Saturday, May 16, 2015

Tumbling


It only seems like slow motion when tumbling to the ground because I’m aware of every step. The first step on Colorado River rocks behind the koi pond’s waterfall, another step on uneven rocks for balance, and the feet are leaden, refusing to lift high enough or quickly for more balancing steps as the momentum of my body pushes forward, aware the tipping point has slipped behind me, the right shoulder crashing into a spiny asparagus fern spreading over more large rocks on the mounded perimeter of the pond. No banging of the head like two friends who died from falling, sudden leaks in the brain. There is slight pain from the thorns of the fern and the middle finger on the right hand throbs from cushioning the impact. Add blood-thinning meds since a heart attack more than a year ago and skinny white legs sticking out of cargo shorts look like someone has been playing mumbly-peg with a sharp knife. Small cuts bleed as if they are more dangerous ones and they do so on through the night.

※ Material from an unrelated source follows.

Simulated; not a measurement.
{"formula": "La3FeSiS7", "space_group": "P6_3", "property": "surface energy and band edges", "of": {"face": "(1 0 -1 0)", "termination": "half a plane of Fe, with S at 0.75 Å beneath it as cut"}, "method": {"name": "r²SCAN on a slab, with HSE06 for the band edges that are marked so", "program": "dft", "known_error": "Magnets with a gap are untested, and on ten faces of other crystals ionisation energies were on average 0.8 eV too low in r²SCAN and 0.4 eV off in HSE06, and up to 1.7 and 1.1 too low."}, "notes": ["Those differ slightly, which adds to the error of any difference between the runs, and can by itself fail a check.", "The slab was started in the crystal's magnetic order, and no other was tried at the face.", "The moments are sizes, for each element's outermost atoms, however deep those lie. Each is within a sphere whose radius is about 0.4 of its atom's shortest bond, so a change in that bond at the face changes the value by that alone.", "The cut leaves half of one plane on each side, and a face that ends in a whole plane can have very different values.", "The slab's atoms weren't shaken in DFT, so any distortion that orders the orbitals at the face may have been missed. In our tests with a U on six faces whose ions have a choice of orbitals, shaking lowered two surface energies, by 12 and 23%.", "The slab is bare and stoichiometric. A learned potential (PET-OMat) chose its cut and starting positions, from which r²SCAN relaxed it, with its middle held. A reconstruction may have been missed.", "The remaining notes are on the crystal's structure and ground state.", "r²SCAN can choose the wrong magnetic order, or give one to a crystal that really has none."], "caution": "Some of these results are doubtful; see the notes after them.", "structure": {"cell": {"a": 10.297, "c": 5.836}, "sites": [["La", "6c", 0.1264, 0.3563, 0], ["Fe", "2a", 0, 0, 0.2406], ["Si", "2b", "1/3", "2/3", 0.5826], ["S", "2b", "1/3", "2/3", 0.2226], ["S", "6c", 0.0841, 0.2376, 0.4753], ["S", "6c", 0.1144, 0.5883, 0.7199]], "relaxed_in": "r²SCAN", "starting_structure": "a calculated one from the Materials Project", "slab": {"atoms": 72, "thickness_A": 26.8, "surface_cell": {"a": 5.84, "b": 10.3, "gamma": 90.0}}}, "values": {"surface_energy_J_per_m2": 0.66, "ionisation_energy_eV": 3.65, "electron_affinity_eV": 3.24, "ionisation_energy_hse06_eV": 4.04, "electron_affinity_hse06_eV": 3.06, "gap_at_face_eV": 0.4, "tensile_surface_stress_averaged_over_directions_N_per_m": 0.3, "outer_atoms_move_out_from_slab_middle_A": {"Fe": -0.67}, "moment_within_spheres_of_topmost_atoms_μB": {"Fe": 2.74}, "their_moment_within_spheres_in_the_crystal_μB": {"Fe": 2.86}}, "ground_state": {"method": "r²SCAN", "program": "dft", "energy_above_hull_meV_per_atom": 44, "magnetic_order": "antiferromagnetic"}, "notes_on_the_results": {"notes": ["The cut breaks 10.0 Fe–S (2.55 to 2.65 Å) and 10.0 La–S (2.84 to 3.09 Å) bonds per nm², besides 3.3 Fe–Fe (2.92 Å) contacts, for the two new faces together.", "Another cut of this face, which the learned potential puts about as low or lower, wasn't calculated to the end or failed a check.", "The remaining notes are on the crystal's structure and ground state.", "Started from a learned potential's guess instead, DFT relaxes the crystal into another form, with space group P1 and 22.71 Å³ per atom, which is 7 meV per atom lower, and which the energy above the hull doesn't count.", "Without a U, the gap in r²SCAN of a compound with moments on an open d shell can be several times too narrow."]}, "run_times": {"this_property": ["The learned potential PET-OMat, first guess at the structure, which DFT may not use (24 atoms): 11 s on 4 vCPUs (AMD EPYC).", "The learned potential PET-OMat, screening and relaxations of candidate slabs, 5 runs: from 79 s (at most 96 atoms, 1 face) to 7.7 min (at most 96 atoms, 12 faces) on 16 vCPUs, summing to 18 min.", "r²SCAN relaxation in a fixed cell, 9 runs (spin-polarised, cell with vacuum): from 1.9 min (48 atoms, 8 k-points, 8 steps) to 17 min (72 atoms, 16 k-points, 5 steps) on 16 vCPUs, summing to 59 min.", "r²SCAN relaxation in a fixed cell (120 atoms, 16 k-points, spin-polarised, cell with vacuum, 7 steps): 23 min on 32 vCPUs (Intel Xeon).", "r²SCAN single point, 20 runs (spin-polarised): from 30 s (48 atoms, 3 k-points, cell with vacuum) to 28 min (120 atoms, 9 k-points, cell with vacuum) on 16 vCPUs, summing to 95 min.", "r²SCAN single point, 3 runs (spin-polarised, cell with vacuum): from 10 min (72 atoms, 40 k-points) to 54 min (120 atoms, 30 k-points) on 32 vCPUs (Intel Xeon), summing to 92 min.", "r²SCAN single point with band energies, 3 runs (spin-polarised): from 31 s (24 atoms, 45 k-points, bands at 1 k-point) to 11 min (72 atoms, 10 k-points, bands at 22 k-points, cell with vacuum) on 16 vCPUs, summing to 16 min.", "r²SCAN single point with band energies (24 atoms, 16 k-points, bands at 1 k-point, spin-polarised): 42 s on 4 vCPUs (Intel Xeon).", "r²SCAN single point with band energies (72 atoms, 40 k-points, bands at 22 k-points, spin-polarised, cell with vacuum): 15 min on 32 vCPUs (Intel Xeon).", "HSE06 single point with band energies (24 atoms, 16 k-points, bands at 1 k-point, spin-polarised): 2.1 min on 16 vCPUs (AMD EPYC).", "PBEsol+U single point, 2 runs (24 atoms, 12 k-points, spin-polarised): 23 to 24 s each on 4 vCPUs (AMD EPYC).", "PBEsol+U search for the lowest filling of the orbitals (24 atoms, 12 k-points, spin-polarised, light settings): 2.6 min on 4 vCPUs (AMD EPYC).", "HSE06 single point with band energies (24 atoms, 16 k-points, bands at 1 k-point, spin-polarised): 3.9 min on 32 vCPUs (AMD EPYC).", "HSE06 single point, 2 runs (48 atoms, spin-polarised, cell with vacuum): 5.0 min (6 k-points) and 13 min (3 k-points) on 16 vCPUs.", "HSE06 single point, 2 runs (spin-polarised, cell with vacuum): 11 min (48 atoms, 8 k-points) and 23 min (72 atoms, 4 k-points) on 32 vCPUs.", "r²SCAN single point, 3 runs (72 atoms, spin-polarised, cell with vacuum): from 17 min (9 k-points) to 35 min (36 k-points) on 16 vCPUs (Intel Xeon), summing to 86 min.", "r²SCAN single point (72 atoms, 9 k-points, spin-polarised, cell with vacuum): 43 min on 32 vCPUs (Intel Xeon).", "r²SCAN single point, with its SCF unconverged (72 atoms, 9 k-points, spin-polarised, cell with vacuum): 10 min on 16 vCPUs (AMD EPYC).", "r²SCAN relaxation in a fixed cell (72 atoms, 21 k-points, spin-polarised, cell with vacuum, 6 steps): 2.4 h on 16 vCPUs (AMD EPYC).", "Together these used 232 vCPU-hours.", "These runs were for 8 cuts of its faces together."]}}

What’s disconcerting is the tumble happened to a formerly agile guy, one who climbed ladders daily hanging lights in a theatre. It was the inevitability of hitting the ground once the fall started, knowing no instinctive maneuver would be quick enough to avoid the accident. It is like the sudden looseness in the steering or the brake pedal going all the way to the floorboard, the sudden acceptance of a crash into rocks covered by a pondside fern.